Now what is so good about all of this?
First of all, it is a cure for what the English essayist William Bagehot has called "the bane of philosophy," namely pomposity; and this accounts for why Socrates made so many jokes at his own expense. For example, throughout Plato's dialogues he is constantly making jocular remarks about his own shortcomings -- he compares himself to a gadfly and to a torpedo fish; he harps on his pug ugliness, and confesses his girlish giddiness around good-looking boys. He mocks his own intellectual powers, and complains of his inability to follow other people's arguments, begging them to go back to the very beginning.
Scholars have a term for this characteristic of Socrates. They call it "Socratic irony," and, as scholars so often do, they assume that what Socrates is doing is precisely the kind of thing that they do themselves. Socrates, they say, is only pretending to be less wise than the person with whom he is carrying on a conversation, and all for the purpose of making the other party look even more stupid. It is a rhetorical trick, deliberately designed to stress the enormous gap between the wisdom of Socrates (read "the wisdom of the scholar") and the ignorance of Socrates' interlocutor (read "the ignorance of the average Joe.")
This is the reason many students come away from philosophy 101 courses hating Socrates. He reminds them of their professors. He is the superior jackass who sadistically enjoys baffling and showing up the student's lack of knowledge, just as the Socratic method once employed in law school involved the tormenting of law students over tricky questions.
All wrong -- completely and absolutely wrong.
Socrates' method had one and only one aim. He wanted to get other people to laugh at their own pretension to wisdom, just as Socrates scoffed at his. His self-mockery was not designed to heighten the contrast between his superiority and other people's inferiority, but to invite other people to see the folly of their claim to possess a higher truth than their fellow men -- just as Socrates did himself.

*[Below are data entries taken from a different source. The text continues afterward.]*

Estimates, from a fitted model

For each compound: ML-estimated shear modulus [gigapascals]; ML-estimated thermal conductivity [W/mK]
BiNd6O13V: 52 1.3
CrCoO: 79 7.0
KBaF3: 19.4 2.4
Cr2Si: 125 9
Rh2Mn3Si3O12: 71 3.9
molybdenum monocarbide (MoC): 238 130
YbNi3Al9.18P0.05: 72 28
LaAl0.59Ni4.41 [P6/mmm]: 57 22
Y4C3: 35.0 4.2
BaMg2V4C4: 77 6.8
Cd4Si3Ti: 38.9 16
NaSrCl3: 12.7 1.2
CaCo1.5Fe0.5As2: 41.8 10
BRh2: 73 20
Sc2NiI8: 8.8 0.76
Al2CaO7Sm2: 109 3.3
CDy2Mg: 30.4 13
LiNb2S: 59 17
C2Ce3FeSc2Si3: 56 2.4
TaB0.384Si1.536: 132 28
AlN3Sc4: 109 27
KAl3F10: 47.1 4.5
HHf3: 60 21
CrTa5: 74 26
B6C3MnTb2: 128 18
Ge6NiPt: 48.1 14
NiV0.05Cr0.95Co: 93 23
FeF [P63/mmc]: 31.2 9
GaNaO6Sn2 [C2/c]: 65 6.7
Hf1.3Co2Si1.7: 123 8.0
Cu2Ga0.06Ge0.94Se3: 21.9 1.6
Mg2.2Cd0.8Al2Si3O12 [Ia-3d]: 91 3.3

Recall that Socrates never picks on people who are merely going about their business. He may chat with them, and pursue a line of inquiry with them, but he never applies to them the full force of his dialectic powers the way he does with those men who publicly boast that they have found a higher truth -- men like the famous sophists Gorgias and Protagoras, so convinced of their superior insight that they are prepared to charge students a tidy sum to impart it. With men like this, Socrates can sometimes appear merciless; and yet we must never forget what Socrates is trying so manfully to achieve. In each case, Socrates' objective is to get these pompous jackasses to realize, in a sudden flash of insight, the absurdity of their arrogant pretensions.
This describes Socrates' celebrated dialectic method. He never argues from his own position -- he has none; but instead he takes the other guy's position, as it has been formulated in words, and then asks whether these words really represent the other guy's true position. Is the fellow saying what he really means to say, or have his words betrayed his original intuition?
Let me illustrate this with an example drawn from my own life.
Many years ago I had a conversation with a passing stranger who told me that a man could do whatever he put his mind to do. Now the original intuition behind this position was fairly evident -- it was the justifiable feeling that people who put their will into a project can often succeed beyond their wildest expectations. But did the words really capture this feeling? No, because when I asked jokingly if there were any exception to this rule, he told me quite categorically that, no, there were no exceptions. None at all, I asked; and again I was informed that a man could do anything he really put his mind to.
Okay -- what about leaping over tall buildings in a single bound, like Superman? That was possible -- a man just had to put his mind to it.
How about jumping over the Empire State Building? Yes, I was told with a straight face, that too was possible -- again, with the appropriate amount of determination.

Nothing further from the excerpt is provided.